Communist dictator Fidel Castro’s non-obituary is beginning to appear in newspapers, now that he has officially surrendered his position as president of Cuba.
Castro held the position, bayonet in hand, ever since he seized power in Cuba on New Year’s Day, 1959. The communist dynasty now falls to his brother Raul, 76 years young.
Despite keystone cop like attempts to remove the now ailing dictator and relieve Cuba of its incubus, the most serious of which was President John Kennedy’s Bay of Pig’s fiasco, Castro’s Cuba has been relatively free of the usual plots and mayhem associated with communist regimes.
Other communist leaders were not so lucky. Trotsky died at the hands of an assassin sent to Mexico by Stalin, who dispatched the war hero and party theoretician with a hatchet. Stalin, “the Breaker of Nations,” authorized the Great Purge of 1937-39, which eliminated opposition from the Old Bolsheviks, and anyone else he thought might oppose his steely will. Stalin himself was poisoned by his successor, Nikita Khrushchev, who was ousted from office and sent into exile by his successor, Leonid Brezhnev, he of the unruly eyebrows. The Communist succession in the Soviet Union reads like a page torn out of Suetonius’ “Lives of The Twelve Caesars,” madness piled on madness.
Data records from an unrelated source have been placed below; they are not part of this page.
First-principles data

Mo3Rh4 (Immm) was studied in r2SCAN, where its real dielectric function ε_1(633 nm) equals -8.8 and its ε_2 at 633 nm equals 42. Within r2SCAN+rVV10, C13H12ClCuN9S (Cmc2_1, orthorhombic) is found to have a mean atomic volume of 10.1 Å3/atom. Within r2SCAN, Y2PtAu (Amm2, orthorhombic) is found to have an Y 4d projected DOS at the Fermi level (states/eV per Y atom) of 0.74, a Pt 5d projected DOS at the Fermi level (states/eV per Pt atom) of 0.093 and an Au 5d projected DOS at the Fermi level (states/eV per Au atom) of 0.043. Within r2SCAN, La2RhSn4 (Amm2, orthorhombic) is found to have an unscreened free-carrier plasma energy ħω_p of 3.39 eV, a smallest eigenvalue of the unscreened plasma frequency tensor of 2.19 eV, a lowest plasmon frequency of 12.80 eV, an α_s (opaque sample) of 48 %, a T_lum (film thickness 10 nm) of 29 % and a width of the hyperbolic region of 0.00 eV. Ti2RuPt (P4/mmm, tetragonal) was studied in r2SCAN, where its Im ε_inter at ħω = 0.5 eV equals 54, its Im ε_inter at ħω = 0.75 eV equals 34, its Im ε_inter at ħω = 1 eV equals 27, its Im ε_inter at ħω = 1.25 eV equals 21, its Im ε_inter at ħω = 1.5 eV equals 20 and its Im ε_inter at ħω = 2 eV equals 21. InZrSe2 (P-3m1, trigonal) was studied in r2SCAN+rVV10, where its N(E_F) equals 0.37 per eV per atom. TaMo3BeB3 (Amm2, orthorhombic) was studied in r2SCAN, where its worst-axis ρ_0λ equals 12.7 ×10⁻¹⁶ Ω m². Within r2SCAN, Sc2AlSi2 (Immm, orthorhombic) (remark: metallic, and in good metals electrons carry most of the heat) is found to have a Wiedemann–Franz electronic thermal conductivity at 300 K of 38 W m⁻¹ K⁻¹, a bulk-to-shear modulus ratio of 1.49, a speed of longitudinal sound waves of 7.83 km s⁻¹, a transverse elastic wave velocity v_t of 4.66 km s⁻¹, an average sound velocity of 5.16 km s⁻¹, a Debye temperature of 592 K and a lower limit of lattice thermal conductivity of 1.4 W m⁻¹ K⁻¹. ordered Sc3AsSe1.5S0.5 (C2/m, monoclinic) was studied in r2SCAN (remark: metallic, and in good metals electrons carry most of the heat), where its bulk-to-shear modulus ratio equals 1.57, its speed of longitudinal sound waves equals 5.92 km s⁻¹, its transverse elastic wave velocity v_t equals 3.47 km s⁻¹, its average sound velocity equals 3.85 km s⁻¹, its Debye temperature equals 422 K and its lower limit of lattice thermal conductivity equals 0.97 W m⁻¹ K⁻¹. Within r2SCAN, BiMgS2Cl (C2/m, monoclinic) is found to have a size of the Cl NMR quadrupolar coupling C_Q of 9.77 MHz and a highest Cl NQR frequency of 5.20 MHz. Within r2SCAN, FeCo2Ga4 (I4/mmm, tetragonal) is found to have a N(E_F) of 0.30 per eV per atom. Ag3ZnAl4 (Pmn21) was studied in r2SCAN, where its mean atomic volume equals 16.2 Å3/atom. Y3GaTe6 (Cmc2_1, orthorhombic) was studied in r2SCAN+rVV10, where its computed electronic band gap equals 0.97 eV. Li6Sb2S7 (C2/m, monoclinic) was studied in r2SCAN, where its real dielectric function ε_1(633 nm) equals 6.2 and its ε_2 at 633 nm equals 2.7. Within r2SCAN, Sc8Cu2In (C2/m, monoclinic) is found to have an elastic modulus c11 of 104 GPa, an elastic modulus c12 of 46.7 GPa, an elastic modulus c13 of 50.9 GPa, an elastic modulus c22 of 101 GPa, an elastic modulus c23 of 46.0 GPa and an elastic modulus c33 of 124 GPa. Within r2SCAN, TaVRhIr (I-4m2, tetragonal) is found to have a largest spin magnetic moment in an atom-centered sphere of 1.47 μ_B.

DFT results

PBEsol predicts that PbCdS2O6 (Pm) (+1.5% biaxial strain in the (001) plane, other dimensions held) has a mean distance to the nearest neighbour of 1.729 Å, a shortest distance from O to its first shell of neighbours of 1.532 Å and a longest distance from O to its first shell of neighbours of 1.555 Å.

{"formula": "C4H6N3NaO6", "sg": "P21/c", "xc": "r²SCAN+rVV10", "number of electrons in occupied 1s states per H atom": 0.4, "DOS-weighted average of E − E_VBM over occupied H 1s states [eV]": -6.63}
{"formula": "PdCu4Zn", "sg": "C2/m", "xc": "r2SCAN meta-GGA", "number of electrons in occupied 4d states per Pd atom": 9.5, "centroid of the occupied Pd 4d PDOS (EF = 0) [eV]": -3.31, "number of electrons in occupied 3d states per Cu atom": 9.8, "centroid of the occupied Cu 3d PDOS (EF = 0) [eV]": -2.95, "number of electrons in occupied 3d states per Zn atom": 10, "centroid of the occupied Zn 3d PDOS (EF = 0) [eV]": -7.62}
{"formula": "Ca3IrSr", "sg": "C2/m", "xc": "r2SCAN meta-GGA", "number of electrons in occupied 5d states per Ir atom": 8.9, "centroid of the occupied Ir 5d PDOS (EF = 0) [eV]": -2.01}
{"formula": "As3La2Rh6", "sg": "P-62m", "xc": "r2SCAN meta-GGA", "number of electrons in occupied 5d states per La atom": 2.1, "centroid of the occupied La 5d PDOS (EF = 0) [eV]": -3.07, "number of electrons in occupied 4f states per La atom": 0.2, "centroid of the occupied La 4f PDOS (EF = 0) [eV]": -1.99, "number of electrons in occupied 4d states per Rh atom": 8.3, "centroid of the occupied Rh 4d PDOS (EF = 0) [eV]": -2.55}
{"formula": "C7H7AsO4", "sg": "P21/c", "xc": "r²SCAN+rVV10", "number of electrons in occupied 4p states per As atom": 2.1, "DOS-weighted average of E − E_VBM over occupied As 4p states [eV]": -3.26, "number of electrons in occupied 2p states per O atom": 4.8, "DOS-weighted average of E − E_VBM over occupied O 2p states [eV]": -3.90}
{"formula": "BiCoLa3", "sg": "Pm-3m", "xc": "r²SCAN+rVV10", "number of electrons in occupied 5d states per La atom": 2.2, "centroid of the occupied La 5d PDOS (EF = 0) [eV]": -2.16, "number of electrons in occupied 4f states per La atom": 0.2, "centroid of the occupied La 4f PDOS (EF = 0) [eV]": -1.69, "number of electrons in occupied 3d states per Co atom": 7.9, "centroid of the occupied Co 3d PDOS (EF = 0) [eV]": -2.47}
{"formula": "Nb4Sb4Ta", "sg": "I4/m", "xc": "r2SCAN meta-GGA", "number of electrons in occupied 5d states per Ta atom": 3.9, "centroid of the occupied Ta 5d PDOS (EF = 0) [eV]": -1.98, "number of electrons in occupied 4d states per Nb atom": 4.5, "centroid of the occupied Nb 4d PDOS (EF = 0) [eV]": -2.17, "number of electrons in occupied 5s states per Sb atom": 1.5, "centroid of the occupied Sb 5s PDOS (EF = 0) [eV]": -9.69}
{"formula": "O8SbTlV2", "sg": "Pnma", "xc": "r2SCAN meta-GGA", "number of electrons in occupied 6s states per Tl atom": 1.9, "DOS-weighted average of E − E_VBM over occupied Tl 6s states [eV]": -1.58, "number of electrons in occupied 6p states per Tl atom": 0.4, "DOS-weighted average of E − E_VBM over occupied Tl 6p states [eV]": -2.34, "number of electrons in occupied 3d states per V atom": 2.9, "DOS-weighted average of E − E_VBM over occupied V 3d states [eV]": -2.90}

Remaining conspicuously loyal to Khrushchev, Brezhnev organized a plot to remove his former patron. In October 1964, while Khrushchev was on holiday, Brezhnev and his co-conspirators denounced Khrushchev before the Central Committee for immodest behavior, economic failures – though these, more properly, should have been laid at the feet of Lennin and Karl Marx – and voluntarism.
By the mid-1970’s Brezhnev had developed a narcotic dependence on sleeping pill, fed to him regularly by his nurse-companion; finally, his heart gave way, though not from any strain put on it by compassion and magniminity.
Not as deep a thinker as Trotsky, not quite as vicious as Stalin, Castro is the Brezhnev of Latin America. An egomaniac, he has lived a long life full of betrayals and plots, and he will die in his bedwith a smile on his face, a withered old man convinced that he has been faithful to the never ending revolution, if not to the real humane aspirations of the Cuban people.
A real obit whould cheer the sons of liberty everwhere on the planet.
Comments
His family's house was taken at machine gun point by one of Castro's direct reports. He was later "behind the lines" during the Bay of Pigs. Captured and later traded via Gitmo for a Castro Operative.
This is a very brutal regime, built on fear, violence and disappearance of critics. No one should expect a change in Cuba. The instrument of that repression was Raul.
I once interviewed the author of "The French Connection" (I've forgotten his name) whose father owned hotels in pre-Castro Cuba. He had a rather low opinion Castro.
Keep up the good work on your own blog.